• _Exercise_
Since only part of the material below is wanted, output exactly the lines from the one with "O -2.824 -5.437 -6.934" up to and including the one with "O 1.576 -4.067 -4.013".
<<<<
Relaxed structures: ScAlO3

In ScAlO3, one Sc atom in 8 was replaced by Rh or Ba. All runs used one cell of 40 atoms, in which the atoms and the lattice relaxed.

ScAlO3 (Pnma), relaxed in HISS:
{"group": "Pnma", "cell": {"a": 5.2, "b": 7.175, "c": 4.911}, "sites": [["Al", "4a", 0, 0, 0], ["O", "4c", 0.0451, 0.75, 0.1206], ["O", "8d", 0.1949, 0.5618, 0.6918], ["Sc", "4c", 0.07, 0.25, 0.4783]]}

Ba substituting for Sc in ScAlO3 (Pnma), 1 in 8, spin-polarized, relaxed in HSE06:
40
Lattice="-5.2653 0 -5.0318 5.2388 0 -5.0034 0 -7.2869 0" pbc="T T T"
O 0.222 -1.822 -9.422
O -1.214 -6.946 -8.704
O -1.214 -3.984 -8.704
Ba 0.145 -5.465 -7.522
Sc -0.359 -1.822 -7.389
O -2.828 -5.465 -6.947
O 2.513 -5.465 -6.934
O 1.051 -3.153 -6.498
O 1.051 -0.49 -6.498
O -1.548 -3.2 -6.054
O -1.548 -0.443 -6.054
O 3.65 -3.155 -6
O 3.65 -0.488 -6
O -0.279 -5.465 -5.187
Sc -3 -1.822 -5.096
Sc 2.282 -1.822 -5.124
Sc -2.345 -5.465 -4.92
Sc 2.948 -5.465 -4.943
Al -0.018 -3.601 -4.937
Al -0.018 -0.042 -4.937
O 0.236 -1.822 -4.391
O -3.573 -6.949 -4.15
O -3.573 -3.981 -4.15
O 1.575 -6.837 -4.02
O 1.575 -4.093 -4.02
O -1.009 -6.955 -3.387
O -1.009 -3.976 -3.387
O -2.413 -1.822 -3.116
O 2.847 -1.822 -3.097
Sc 0.321 -5.465 -2.718
Al -2.622 -3.612 -2.523
Al 2.564 -3.601 -2.507
Al -2.622 -0.031 -2.523
Al 2.564 -0.043 -2.507
Sc -0.396 -1.822 -2.411
O 1.039 -3.157 -1.544
O 1.039 -0.487 -1.544
O -0.205 -5.465 -0.621
Al 0.023 -3.625 -0.074
Al 0.023 -0.018 -0.074

Ba substituting for Sc in ScAlO3 (Pnma), 1 in 8, spin-polarized, relaxed in PBEsol:
40
Lattice="-5.2706 0 -5.0313 5.2356 0 -4.9942 0 -7.2992 0" pbc="T T T"
O 0.216 -1.825 -9.412
O -1.226 -6.96 -8.703
O -1.226 -3.989 -8.703
Ba 0.128 -5.474 -7.486
Sc -0.368 -1.825 -7.393
O -2.83 -5.474 -6.936
O 2.513 -5.474 -6.917
O 1.044 -3.153 -6.492
O 1.044 -0.497 -6.492
O -1.551 -3.202 -6.046
O 3.648 -3.15 -6.005
O 3.648 -0.5 -6.005
O -1.551 -0.448 -6.046
O -0.288 -5.474 -5.169
Sc -3.008 -1.825 -5.112
Sc 2.285 -1.825 -5.117
Sc -2.366 -5.474 -4.914
Sc 2.957 -5.474 -4.915
Al -0.022 -3.594 -4.929
Al -0.022 -0.055 -4.929
O 0.243 -1.825 -4.369
O -3.581 -6.953 -4.149
O -3.581 -3.996 -4.149
O 1.569 -6.842 -4.019
O 1.569 -4.107 -4.019
O -1.01 -6.958 -3.384
O -1.01 -3.991 -3.384
O -2.415 -1.825 -3.135
O 2.842 -1.825 -3.093
Sc 0.328 -5.474 -2.714
Al -2.63 -3.617 -2.526
Al 2.573 -3.61 -2.512
Al -2.63 -0.032 -2.526
Al 2.573 -0.04 -2.512
Sc -0.399 -1.825 -2.393
O 1.04 -3.161 -1.543
O 1.04 -0.489 -1.543
O -0.205 -5.474 -0.633
Al 0.016 -3.634 -0.067
Al 0.016 -0.015 -0.067

Ba substituting for Sc in ScAlO3 (Pnma), 1 in 8, spin-polarized, relaxed in r2SCAN:
40
Lattice="-5.2798 0 -5.0447 5.2419 0 -5.0044 0 -7.3046 0" pbc="T T T"
O 0.21 -1.826 -9.445
O -1.231 -6.98 -8.726
O -1.231 -3.977 -8.726
Ba 0.122 -5.478 -7.509
Sc -0.368 -1.826 -7.41
O -2.834 -5.478 -6.969
O 2.524 -5.478 -6.939
O 1.049 -3.161 -6.502
O 1.049 -0.491 -6.502
O -1.554 -3.214 -6.064
O -1.554 -0.438 -6.064
O 3.655 -3.159 -6.018
O 3.655 -0.493 -6.018
O -0.287 -5.478 -5.177
Sc -3.01 -1.826 -5.113
Sc 2.285 -1.826 -5.127
Sc -2.373 -5.478 -4.935
Sc 2.956 -5.478 -4.932
Al -0.024 -3.601 -4.94
Al -0.024 -0.051 -4.94
O 0.229 -1.826 -4.394
O -3.587 -6.967 -4.156
O -3.587 -3.99 -4.156
O 1.567 -6.856 -4.026
O 1.567 -4.101 -4.026
O -1.015 -6.972 -3.394
O -1.015 -3.985 -3.394
O -2.424 -1.826 -3.128
O 2.837 -1.826 -3.092
Sc 0.323 -5.478 -2.716
Al -2.63 -3.62 -2.531
Al 2.571 -3.609 -2.518
Al -2.63 -0.032 -2.531
Al 2.571 -0.043 -2.518
Sc -0.397 -1.826 -2.405
O 1.043 -3.172 -1.544
O 1.043 -0.48 -1.544
O -0.199 -5.478 -0.619
Al 0.017 -3.633 -0.07
Al 0.017 -0.019 -0.07

Ba substituting for Sc in ScAlO3 (Pnma), 1 in 8, spin-polarized, relaxed in HISS:
40
Lattice="-5.2539 0 -5.0199 5.228 0 -4.9922 0 -7.2491 0" pbc="T T T"
O 0.22 -1.812 -9.406
O -1.207 -6.912 -8.68
O -1.207 -3.962 -8.68
Ba 0.138 -5.437 -7.507
Sc -0.358 -1.812 -7.372
O -2.824 -5.437 -6.934
O 2.507 -5.437 -6.928
O 1.05 -3.139 -6.482
O 1.05 -0.485 -6.482
O -1.545 -3.188 -6.04
O 3.642 -3.147 -5.98
O 3.642 -0.478 -5.98
O -1.545 -0.436 -6.04
O -0.275 -5.437 -5.172
Sc -2.992 -1.812 -5.076
Sc 2.272 -1.812 -5.11
Sc -2.334 -5.437 -4.907
Sc 2.942 -5.437 -4.949
Al -0.015 -3.584 -4.926
Al -0.015 -0.04 -4.926
O 0.234 -1.812 -4.385
O -3.567 -6.917 -4.142
O -3.567 -3.956 -4.142
O 1.576 -6.807 -4.013
O 1.576 -4.067 -4.013
O -1.007 -6.924 -3.38
O -1.007 -3.95 -3.38
O -2.411 -1.812 -3.099
O 2.844 -1.812 -3.087
Sc 0.322 -5.437 -2.71
Al -2.617 -3.598 -2.514
Al 2.554 -3.582 -2.499
Al -2.617 -0.026 -2.514
Al 2.554 -0.043 -2.499
Sc -0.402 -1.812 -2.409
O 1.035 -3.144 -1.544
O 1.035 -0.481 -1.544
O -0.201 -5.437 -0.613
Al 0.027 -3.606 -0.078
Al 0.027 -0.019 -0.078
>>>>
• _Expected answer_
O -2.824 -5.437 -6.934
O 2.507 -5.437 -6.928
O 1.05 -3.139 -6.482
O 1.05 -0.485 -6.482
O -1.545 -3.188 -6.04
O 3.642 -3.147 -5.98
O 3.642 -0.478 -5.98
O -1.545 -0.436 -6.04
O -0.275 -5.437 -5.172
Sc -2.992 -1.812 -5.076
Sc 2.272 -1.812 -5.11
Sc -2.334 -5.437 -4.907
Sc 2.942 -5.437 -4.949
Al -0.015 -3.584 -4.926
Al -0.015 -0.04 -4.926
O 0.234 -1.812 -4.385
O -3.567 -6.917 -4.142
O -3.567 -3.956 -4.142
O 1.576 -6.807 -4.013
O 1.576 -4.067 -4.013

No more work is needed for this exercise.